If the cost of the ticket is less than the amount of compensation indicated above, the airline will be liable to compensate an amount equivalent to the ticket cost in addition to refund of air ticket.


Additionally, passengers shall be offered free of charge the following:


a) Meals and refreshments in relation to waiting time.

b) Hotel Accommodation when necessary (including transfers).


Airlines shall pay particular attention to the needs of persons with reduced mobility and any other person(s) accompanying them.


(c)        Guidelines for refund of airline ticket:


Civil Aviation Requirements (CAR), Section 3 - Air Transport Series ‘M’, Part II, Issue 1 dated 22nd May, 2008 prescribes minimum requirement for refund of ticket purchased by persons / passengers with respect of air transport undertaking including scheduled and non-scheduled operators. The salient features of the CAR are as under:-

- In case of credit card payments, refund shall be made by the airlines within seven days of the cancellation to the account of credit card holder.

- In case of cash transactions, refund shall be made immediately by the airlines office from where the ticket was purchased.

- In case of purchase of ticket through travel agents, the arrangement for refund be left to the passenger and the travel agent.

- Airlines shall necessarily return the PSF collected by them from the passengers on non-utilization / cancellation of tickets.

- Airlines shall refund any charges such as congestion charge, fuel surcharge etc. alongwith the refund of the ticket, unless these are clubbed with basic fares.

- When being offered tickets for future travel, passengers shall be allowed an option for refund of money instantly.

- The airlines should indicate in an unambiguous manner the amount of refund of money admissible on cancellation of a ticket.  For this purpose, the amount and its break-up may be indicated on the ticket itself or through separate form used for the purpose, and the policy and amount of refund shall also be displayed by the airlines on their respective websites.

- In case of lost ticket coupons, the airlines shall take prompt action to refund the ticket amount after verification from their records.

Compliance of above mentioned CAR is mandatory for all the domestic scheduled airlines.


(d)        Guidelines on Carriage by Air of persons with disability and / or persons with reduce mobility:


DGCA had issued CAR Section 3- Air Transport, Series ‘M’, Part I, Issue II dated 1st May 2008 on Carriage by Air of persons with disability and / or persons with reduce mobility.

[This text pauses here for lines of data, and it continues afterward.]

Tetragonal BiSc2InN4 from first principles

BiSc2InN4 was modelled from YSc2InN4 (P4/mmm; itself made from ScN by substitution) by replacing Y by Bi.

The geometry is from PBEsol (VASP, 520 eV cutoff) under symmetry constraints. Values from the machine-learned potential SevenNet-0 follow a separate relaxation.

Computing times, on virtual CPUs of a shared server
Method | k-points | One run
PBEsol (VASP) | 8×8×8 | 3.7 min on 1 CPU
r2SCAN (VASP) | 8×8×8 | 5.7 min on 2 CPUs
SevenNet-0 | n/a | under 1 s on 1 CPU
One run is the wall time to compute the 8-atom cell from scratch, at fixed geometry with those k-points, plus any analysis of its bands, orbitals and charges, which differs between methods.

The density of states is a broadened average over interpolated bands, and can be 20% or more from the value at the Fermi level itself.

The crystal is tetragonal (P4/mmm). Its primitive cell in JSON:
{"lattice_angstrom": [[4.6836, 0.0, 0.0], [0.0, 4.6836, 0.0], [0.0, 0.0, 4.7308]], "species": ["N", "N", "N", "N", "Sc", "Sc", "Bi", "In"], "fractional": [[0.5, 0.0, 0.5], [0.0, 0.5, 0.5], [0.0, 0.0, 0.0], [0.5, 0.5, 0.0], [0.0, 0.5, 0.0], [0.5, 0.0, 0.0], [0.0, 0.0, 0.5], [0.5, 0.5, 0.5]]}

Formation energy (eV/atom): PBEsol gives −0.667, SevenNet-0 gives −0.583
Volume per atom (Å³): PBEsol gives 12.97, SevenNet-0 gives 13.27
Bulk modulus (GPa): PBEsol gives 169, SevenNet-0 gives 176
Density of states at E_F (states/eV per atom): PBEsol gives 0.13
Shear modulus (GPa): PBEsol gives 99, SevenNet-0 gives 81

It has no band gap in PBEsol, and the states at the Fermi level are mainly Sc d and N p.

At 0 K, SevenNet-0 finds a vibration that is very soft or unstable.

Computed properties of Ti5Pt4Pd (P4/mmm)

The starting structure is a calculated one from the Alexandria database (agm003638355).

How was it computed?
The geometry is from r2SCAN (our DFT code, 500 eV cutoff) under symmetry constraints. Single-point runs followed with the hybrid HSE06 (our DFT code). Values from PBEsol (our DFT code) follow a separate relaxation.

Computing times, on virtual CPUs of a shared AMD EPYC server
Method | k-points | One run
r2SCAN (our DFT code) | 12×12×2 | 68 s on 1 CPU
r2SCAN (VASP) | 12×12×2 | not given
PBEsol (our DFT code) | 12×12×2 | 48 s on 1 CPU
OFR2 (VASP) | 12×12×2 | not given
r2SCAN+D3(BJ)-ATM+SOC (our DFT code) | 12×12×2 | 95 s on 2 CPUs
HSE06 (our DFT code) | 11×11×2 | 37 s on 8 CPUs
One run is the wall time to compute the 10-atom cell from scratch, at fixed geometry with those k-points, plus any analysis of its bands, orbitals and charges, which differs between methods.

HSE06 tends to make a metal's bands too wide and its moments too large, so a GGA is often nearer to measurement. The density of states is a broadened average over interpolated bands, and can be 20% or more from the value at the Fermi level itself.

Where are the atoms?
The crystal is tetragonal (P4/mmm). Its primitive cell in extended XYZ format, in Å:
10
Lattice="2.8057 0 0 0 2.8057 0 0 0 19.3895" pbc="T T T"
Ti 0 0 0
Ti 0 0 3.879
Ti 0 0 15.511
Ti 0 0 7.745
Ti 0 0 11.645
Pd 1.403 1.403 9.695
Pt 1.403 1.403 1.936
Pt 1.403 1.403 17.453
Pt 1.403 1.403 5.822
Pt 1.403 1.403 13.568

What does the calculation predict?
Formation energy (eV/atom): r2SCAN gives −0.884, PBEsol gives −0.860
Volume per atom (Å³): r2SCAN gives 15.26, PBEsol gives 14.96
Bulk modulus (GPa): PBEsol gives 209
Density of states at E_F (states/eV per atom): r2SCAN gives 1.03, HSE06 gives 0.80, PBEsol gives 1.04
Shear modulus (GPa): PBEsol gives 87
Debye temperature from elasticity (K): PBEsol gives 358

It has no band gap in r2SCAN, and the states at the Fermi level are mainly Ti d. It has none in HSE06 either. The force field EAM disagrees on the shear modulus, giving 34 GPa.

What is known of its stability?
At 0 K, PBEsol finds no imaginary vibration at the zone centre.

Trigonal YGa2In2N5 from first principles

YGa2In2N5 was derived from YSc2In2N5 (R3m; itself made from ScN by substitution) by replacing Sc by Ga.

LDA: plane-wave DFT (VASP), gave the structure
PET-OMat-S: machine-learned potential, relaxed for itself

Computing times, on virtual CPUs of a shared server
Method | k-points | One run
LDA (VASP) | 9×9×9 | 3.6 min on 2 CPUs
PET-OMat-S | n/a | under 1 s on 1 CPU
One run is the wall time to compute the 10-atom cell from scratch, at fixed geometry with those k-points, plus any analysis of its bands, orbitals and charges, which differs between methods.

A machine-learned potential finds that this structure, once disturbed, distorts and gains at least 77 meV per atom.

The crystal is trigonal (R3m). Its primitive cell in extended XYZ format, in Å:
10
Lattice="1.5998 -2.771 0 1.5998 2.771 0 -1.5998 0.9237 12.8492" pbc="T T T"
N 0 0 11.481
N 1.6 0.924 8.754
N 0 1.847 6.427
N 0 0 4.109
N 1.6 0.924 1.325
Ga 0 0 7.619
Ga 1.6 0.924 5.257
Y 1.6 -0.924 2.722
In 1.6 0.924 12.838
In 0 1.847 10.139

Y has 6 N at 2.31 to 2.32 Å; In has 6 N at 2.28 to 2.31 Å; Ga has 6 N at 2.17 to 2.20 Å.

Property | Method and value
Band gap (eV) | LDA gives 0.85
Formation energy (eV/atom) | LDA gives −0.490, PET-OMat-S gives −0.190
Volume per atom (Å³) | LDA gives 11.39, PET-OMat-S gives 12.09
Harmonic-mean electron mass (m_e) | LDA gives 0.251

In LDA the valence edge is mainly N p; the conduction edge is mainly Ga s and In s.

At 0 K, PET-OMat-S finds it unstable, with imaginary vibration at the zone centre (down to 202i cm⁻¹).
Orthorhombic Ag3SCl from first principles

The starting structure is a calculated one from the Alexandria database (agm002183107).

Structure relaxed by r2SCAN in our DFT code. Relaxed separately: PBEsol (our DFT code), the machine-learned potential PET-OMat-S and vdW-DF3-opt1 (Quantum ESPRESSO).

Computing times, on virtual CPUs of a shared AMD EPYC server
Method | k-points | One run
r2SCAN (our DFT code) | 5×5×5 | 88 s on 1 CPU
r2SCAN (GPAW) | 5×5×5 | not given
PBEsol (our DFT code) | 5×5×5 | 58 s on 1 CPU
vdW-DF3-opt1 (Quantum ESPRESSO) | 5×5×5 | not given
rSCAN (VASP) | 5×5×5 | not given
HSE06 (our DFT code) | 5×5×5 | 57 s on 6 CPUs
LC-ωPBE (our DFT code) | 2×2×2 | 48 s on 1 CPU
PET-OMat-S | n/a | under 1 s on 1 CPU
One run is the wall time to compute the 10-atom cell from scratch, at fixed geometry with those k-points, plus any analysis of its bands, orbitals and charges, which differs between methods. Semilocal runs correct the energies, forces and stresses of LC-ωPBE (our DFT code) for a coarse k-mesh, and a single run's time leaves them out.

The formation energy's elemental references include the S8 molecule. vdW-DF3-opt1 is a nonlocal van der Waals functional of the third generation, whose exchange and kernel were fitted together to molecular dimers.

The crystal is orthorhombic (Fmm2). Its primitive cell in fractional coordinates:
a, b, c = 6.883, 6.643, 6.598 Å; α, β, γ = 62.64°, 59°, 58.36°
S 0.7188 0.2591 0.2812
S 0.2591 0.7188 0.7409
Cl 0.4915 0.9796 0.0204
Cl 0.9796 0.4915 0.5085
Ag 0.0034 0.0034 0.9966
Ag 0.3177 0.3177 0.6823
Ag 0.0433 0.0433 0.4567
Ag 0.5433 0.5433 0.9567
Ag 0.9265 0.5604 0.0735
Ag 0.5604 0.9265 0.4396

At 0 K, PBEsol finds a vibration that is very soft or unstable.

Property | r2SCAN | PBEsol | PET-OMat-S | vdW-DF3-opt1
Formation energy (eV/atom) | −0.327 | −0.185 | −0.259 | −0.253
Orthorhombic LaMn4Cu from first principles

The starting structure is that of Mg4LaCu (P-62m), with Mg replaced by Mn.

VASP relaxed the atoms and the lattice in PBE, with PBE PAW potentials (Mn_pv, Cu, La), a 520 eV cutoff, Gaussian smearing of 0.1 eV and 3×3×7 k-points along the computed cell's own vectors. The spins are collinear and spin–orbit coupling is left out, so no moment has an orbital part. An atom's moment is the part within a sphere round it, so the atoms' moments needn't add up to the cell's. In a test, such moments on V to Ni lay typically 0.2 to 0.4 μB from measured ordered moments. In a test, a search of spin orders like the one below ended with antiparallel spins for three in four known antiferromagnets, and with parallel ones for seven in eight ferromagnets.

Computing times, on virtual CPUs of a shared Intel Xeon server
Method | k-points | Work | Runs | Total CPU time
PBE (VASP) | 3×3×7 | 1 cell of 18 atoms, relaxed | 12 | 9.9 h
A total includes any relaxation, mostly from another method's geometry, and further runs for band edges, spin states, other properties or references, whose cells and meshes can differ.

The PBE formation energy is against the pure elements, each relaxed by the same method, and has no fitted corrections. In a test on known compounds, such values lay typically 0.05 eV per atom from measured enthalpies, and over 0.18 in one case of ten.

Net spin moment of the 18-atom cell: PBE gives 0.85 μB
Formation energy: PBE gives 0.296 eV/atom
Volume: PBE gives 16.95 Å³ per atom

In PBE the state given has antiparallel spins that don't cancel, and no gap or one of under 0.1 eV. Its spins started with sizes of 4 μB on Mn. The crystal was first relaxed from a start with parallel spins, and two other patterns of signs were then tried at that geometry. The lower lay 62 meV per atom of Mn below the first state, so it was relaxed in its turn and is the one given. The first had parallel spins, with a net moment of 39.98 μB for this cell. An order that wasn't tried may lie lower. The relaxation kept the symmetry of the atoms and their starting spins. Any distortions of under 0.02 Å were then averaged out. The crystal started in the space group P-62m and ended in Amm2. That change may belong to this one state at 0 K, and need not be seen in a sample.

As the formation energy is positive, the crystal is unstable against its elements in this method.

The crystal is orthorhombic (Amm2). Its 18-atom cell in POSCAR format:
LaMn4Cu
1.0
9.3929 -0.0315 0
-4.7237 8.1818 0
0 0 3.9781
Mn Cu La
12 3 3
Direct
0.5424 0.8306 0.5
0.2941 0.467 0.5
0.4576 0.2882 0.5
0.7059 0.173 0.5
0.8338 0.8455 0.5
0 0.1512 0.5
0.1662 0.0117 0.5
0.1729 0.7062 0.5
0 0.7316 0
0.8271 0.5333 0.5
0.2612 0.265 0
0.7388 0.0038 0
0 0.994 0
0.6625 0.3316 0
0.3375 0.6691 0
0 0.3966 0
0.3898 0.9957 0
0.6102 0.6059 0

Spin moments in μB, in the same order of atoms:
PBE: 3.29 3.34 3.29 3.34 −3.03 3.15 −3.03 −3.25 3.39 −3.25 −3.22 −3.22 −0.04 0.03 0.03 −0.01 −0.01 −0.01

Crystal record: AgFeMo2O8 (P2/c)

The starting structure is Materials Project mp-1212730.

Method
VASP relaxed the atoms and the lattice in PBE+U, with PBE PAW potentials (O, Fe_pv, Mo_pv, Ag), a 520 eV cutoff, Gaussian smearing of 0.05 eV, U = 5.3 eV on Fe d, U = 4.38 eV on Mo d and 2×4×5 k-points along the computed cell's own vectors. r2SCAN was run once at that geometry, with no U, from the same starting spins. The spins are collinear and spin–orbit coupling is left out, so no moment has an orbital part. An atom's moment is the part within a sphere round it, so the atoms' moments needn't add up to the cell's. In a test, such moments on V to Ni lay typically 0.2 to 0.4 μB from measured ordered moments. In a test, a search of spin orders like the one below ended with antiparallel spins for three in four known antiferromagnets, and with parallel ones for seven in eight ferromagnets.

Computing times, on virtual CPUs of a shared server
Method | k-points | Work | Runs | Total CPU time
PBE+U (VASP) | 2×4×5 | 1 cell of 24 atoms, relaxed | 3 | 88 min
r2SCAN (VASP) | 2×4×5 | 1 cell of 24 atoms, fixed geometry | 1 | 79 min
A total includes any relaxation, mostly from another method's geometry, and further runs for band edges, spin states, other properties or references, whose cells and meshes can differ.

The PBE+U formation energy is against the pure elements, each relaxed by the same method but with no U on Fe or Mo. It includes the fitted corrections of Wang et al. (2021) that the Materials Project uses: −0.687 eV for each O, −2.256 eV for each Fe and −3.202 eV for each Mo. In a test on known compounds, such values lay typically 0.05 eV per atom from measured enthalpies, and over 0.18 in one case of ten. It doesn't show whether the crystal is stable against other compounds.

Structure
The crystal is monoclinic (P2/c). Its 24-atom cell in POSCAR format:
AgFeMo2O8
1.0
10.0853 0 0.0342
0 5.8385 0
-0.0151 0 5.0081
O Fe Mo Ag
16 2 4 2
Direct
0.653 0.3706 0.3782
0.347 0.6294 0.6218
0.347 0.3706 0.1218
0.653 0.6294 0.8782
0.6738 0.9074 0.4484
0.3262 0.0926 0.5516
0.3262 0.9074 0.0516
0.6738 0.0926 0.9484
0.8763 0.8765 0.0722
0.1237 0.1235 0.9278
0.1237 0.8765 0.4278
0.8763 0.1235 0.5722
0.8919 0.3759 0.0908
0.1081 0.6241 0.9092
0.1081 0.3759 0.4092
0.8919 0.6241 0.5908
0 0.6675 0.25
0 0.3325 0.75
0.7678 0.8188 0.7536
0.2322 0.1812 0.2464
0.2322 0.8188 0.7464
0.7678 0.1812 0.2536
0.5 0.698 0.25
0.5 0.302 0.75

Spin moments in μB, in the same order of atoms:
PBE+U: 0.02 0.02 0.02 0.02 0.02 0.02 0.02 0.02 0.10 0.10 0.10 0.10 0.10 0.10 0.10 0.10 4.30 4.30 0.05 0.05 0.05 0.05 0.01 0.01
r2SCAN: 0.02 0.02 0.02 0.02 0.04 0.04 0.04 0.04 0.13 0.13 0.13 0.13 0.13 0.13 0.13 0.13 4.10 4.10 0.04 0.04 0.04 0.04 0.02 0.02

Results
Property | Method and value
Net spin moment of the 24-atom cell | PBE+U gives 10.00 μB, r2SCAN gives 10.00 μB
Formation energy | PBE+U gives −1.750 eV/atom
Volume | PBE+U gives 12.29 Å³ per atom

In PBE+U the state given has parallel spins, and a gap at the computed k-points. Its spins started with sizes of 5 μB on Fe and 1 μB on Mo. The crystal was first relaxed from a start with parallel spins, and one other pattern of signs was then tried at that geometry. The first state is the one given. The other had antiparallel spins that cancel, and lay within 1 meV per atom of Fe of it, above or below. So small a difference leaves the true order open. The relaxation kept the symmetry of the atoms and their starting spins. Any distortions of under 0.02 Å were then averaged out.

Crystal record: SrCr2As2O8 (P1)

The starting structure is that of BaCo2P2O8 (P-3), with Co replaced by Cr, Ba replaced by Sr, and P replaced by As.

Method
VASP relaxed the atoms and the lattice in PBE+U, with PBE PAW potentials (O, Cr_pv, As, Sr_sv), a 520 eV cutoff, Gaussian smearing of 0.05 eV, U = 3.7 eV on Cr d and 5×5×3 k-points along the computed cell's own vectors. r2SCAN was run once at that geometry, with no U, from the same starting spins. Its potential for Cr has the 3p shell in the core. The spins are collinear and spin–orbit coupling is left out, so no moment has an orbital part. An atom's moment is the part within a sphere round it, so the atoms' moments needn't add up to the cell's. In a test, such moments on V to Ni lay typically 0.2 to 0.4 μB from measured ordered moments. In a test, a search of spin orders like the one below ended with antiparallel spins for three in four known antiferromagnets, and with parallel ones for seven in eight ferromagnets.

Computing times, on virtual CPUs of a shared Intel Xeon server
Method | k-points | Work | Runs | Total CPU time
PBE+U (VASP) | 5×5×3 | 1 cell of 13 atoms, relaxed | 32 | 9.4 h
r2SCAN (VASP) | 5×5×3 | 1 cell of 13 atoms, fixed geometry | 1 | 50 min
A total includes any relaxation, mostly from another method's geometry, and further runs for band edges, spin states, other properties or references, whose cells and meshes can differ.

The PBE+U formation energy is against the pure elements, each relaxed by the same method but with no U on Cr. It includes the fitted corrections of Wang et al. (2021) that the Materials Project uses: −0.687 eV for each O and −1.999 eV for each Cr. In a test on known compounds, such values lay typically 0.05 eV per atom from measured enthalpies, and over 0.18 in one case of ten. It doesn't show whether the crystal is stable against other compounds.

Results
Net spin moment of the 13-atom cell: PBE+U gives 8.00 μB, r2SCAN gives 8.00 μB
Formation energy: PBE+U gives −2.153 eV/atom
Volume: PBE+U gives 15.60 Å³ per atom

In PBE+U the state given has parallel spins, and a gap at the computed k-points. Its spins started with sizes of 4 μB on Cr. The crystal was first relaxed from a start with parallel spins, and two other patterns of signs were then tried at that geometry. The first state was taken further. The nearest other had antiparallel spins that cancel, and lay within 1 meV per atom of Cr of it, above or below. So small a difference leaves the true order open. While the symmetry was kept, the lowest of these states had partly filled d levels and no gap. So it was relaxed again with no symmetry, which lets the d orbitals fill otherwise. That lowered it by 172 meV per atom, and gave the structure and values here. The orders weren't compared again. Any distortions of under 0.02 Å were then averaged out. The crystal started in the space group P-3 and ended in P1. That change may belong to this one state at 0 K, and need not be seen in a sample.

Structure
The crystal is triclinic (P1). Its 13-atom cell in fractional coordinates:
a, b, c = 5.334, 5.367, 8.214 Å; α, β, γ = 89.71°, 86.07°, 120.1°
O 0.6071 0.0189 0.2111
O 0.0007 0.6745 0.2309
O 0.3776 0.4375 0.1384
O 0.4302 0.0265 0.8566
O 0.0296 0.3824 0.79
O 0.7 0.6467 0.7628
O 0.3461 0.5496 0.4448
O 0.6146 0.1755 0.5518
Cr 0.3682 0.7489 0.6612
Cr 0.539 0.3176 0.3372
As 0.3158 0.6753 0.2533
As 0.6967 0.3302 0.7425
Sr 0.9673 0.9902 0.9986

Spin moments in μB, in the same order of atoms:
PBE+U: 0.00 0.02 −0.01 −0.01 0.00 0.02 −0.02 −0.02 3.74 3.74 0.02 0.02 0.00
r2SCAN: 0.01 0.03 −0.01 −0.01 0.01 0.03 −0.01 −0.01 3.70 3.71 0.02 0.02 0.00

The CAR inter-alia states that no airlines shall refuse to carry persons with disability or persons with reduced mobility and their assistive aids / devices, escorts.  The airline shall formulate a detailed procedure for Carriage of disabled persons or persons with reduced mobility and publish the same on their website.




(e)        Guidelines on deceptive advertisement of airlines.


In order to have transparency in airfare advertising, Rule 135 of Aircraft Rules, 1937 has been amended whereby airlines shall display tariff in a conspicuous manner to show the total amount payable by a passenger and a complete break-up of the total amount, indicating the fare, tax, fees or any other charge, if any, separately.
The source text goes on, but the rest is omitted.